Greenplum 3
Greenplum has just introduced version 3 of its eponymous data warehousing product, referring to it as the “first internet-scale database” at least in part because the company has a number of customers in this space, such as Skype and Comcast, though it also has a variety of others (it has around 40 in total) in other sectors.
Perhaps the most interesting thing is that Greenplum reports that it is competing for enterprise data warehousing (EDW) business as well as for analytic data marts and the company has enhanced its capabilities in this area with more workload optimisation (as well as other features) in this release.
However, what is really driving the success of Greenplum, to my mind, is its partnership with Sun and the use of the latter’s Thumper technology. Thumper was designed as a high performance computing platform that leverages streaming technology for taking data off disk and the combination with Greenplum is truly impressive. For example, using Thumper you can implement a 50Tb warehouse in a single rack, with all of the green implications that has for reduced footprint, reduced power and heating requirements and, of course, reduced costs. No wonder that half of Greenplum’s sales have been on Thumper platforms and that the company derives three quarters of its revenues from those sales. With the boot on the other foot, Greenplum is the biggest driver for sales of Thumper systems.

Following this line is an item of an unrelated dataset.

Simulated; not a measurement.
{"formula": "CaSnSe3", "space_group": "R-3", "property": "spin–orbit splittings at the band edges", "method": {"name": "r²SCAN with spin–orbit coupling", "program": "dft", "known_error": "In our tests on 11 semiconductors with no atom heavier than tellurium, r²SCAN's split-off energies were typically 5% under the measured ones (in Carrier and Wei, arXiv:cond-mat/0403409), while its gaps are usually too narrow, and its spin splittings have had only one test against measurement (Sakano et al., arXiv:1205.3005)."}, "notes": ["The bands, and so the gap, were made self-consistent with spin–orbit coupling, with no atom moved.", "The crystal has an inversion, which with time reversal keeps every level twofold, so no band's spins are split.", "Coordinates of k are in the reciprocal axes of the conventional cell.", "The remaining notes are on the crystal's structure and ground state.", "The gap in r²SCAN+rVV10 is typically 20 to 30% too narrow, by our tests."], "structure": {"cell": {"a": 6.995, "c": 19.361}, "sites": [["Ca", "6c", 0, 0, 0.1437], ["Sn", "6c", 0, 0, 0.3416], ["Se", "18f", 0.0166, 0.3792, 0.9201]], "relaxed_in": "r²SCAN+rVV10", "starting_structure": "a calculated one from the Alexandria database"}, "values": {"r²SCAN_gap_without_the_coupling_eV": 1.3, "r²SCAN_gap_with_the_coupling_eV": 1.25, "valence_top_at": "zone-boundary point k = (0, 0, 1.5)", "conduction_bottom_at": "Γ", "valence_spin_splitting_meV": 0, "valence_spin_splitting_coefficient_α_eV_Å": 0, "conduction_spin_splitting_meV": 0, "conduction_spin_splitting_coefficient_α_eV_Å": 0}, "ground_state": {"method": "r²SCAN+rVV10", "program": "dft", "energy_above_hull_meV_per_atom": 110, "magnetic_order": "none"}, "notes_on_the_results": {"notes": ["Without the coupling, neither edge is a threefold level that lies clear of the other bands, so no split-off energy is given."]}, "run_times": {"this_property": ["r²SCAN single point, 2 runs (10 atoms): 8 s (50 k-points) and 16 s (162 k-points) on 4 vCPUs (AMD EPYC).", "r²SCAN single point with band energies, 4 runs (10 atoms, 50 k-points): from 10 s (bands at 15 k-points) to 14 s (bands at 41 k-points) on 4 vCPUs (AMD EPYC), summing to 49 s.", "r²SCAN+SOC single point with band energies (10 atoms, 50 k-points, with a search for the band edges over many further k-points): 16 s on 16 vCPUs (AMD EPYC).", "Together these used 9.1 vCPU-minutes."]}}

In fact, the Sun Data Warehouse Appliance is a pre-installed, pre-packaged implementation of both products (and Solaris) that is sold and supported by Sun. There are also joint marketing, sales and partner training efforts currently underway across Sun’s global field organisation.
On the technical front, Greenplum offers compression (just like more or less everybody else does nowadays), excellent parallel load rates, embedded analytics (in the latest release) with native support for relevant parallel functions such as those provided by SAS and (ditto) support for Bitmap indexing, in addition to the B-Tree, Hash and other methods that were already available. In addition, there is support for a variety of things such as Google’s MapReduce, SQL 2003 OLAP and multiple languages includes Python, Perl and R (which is an open source language). Further, in Greenplum 3 there is support for external data streams that allow queries to be executed against external data sources such as web pages, RSS feeds, web services, other databases and so on. This suggests a potential tie-up with CEP (complex event processing) vendors though this is not a market that the company is currently addressing.
At least in terms of the number of its users, I would put Greenplum in clear second place amongst the new data warehouse (appliance) vendors. One of the reasons for this is that the company decided early on to employ a sales person in Asia, where most of the other newer suppliers do not play: as a result it has gained a number of customers in that region. Conversely, the company has not been very active in Europe, where it currently has no presence. However, this will change and the company is already recruiting additional sales staff, one or more of whom will be located in Europe. Put this alongside Sun’s sales efforts and Greenplum looks like a success story that could run and run.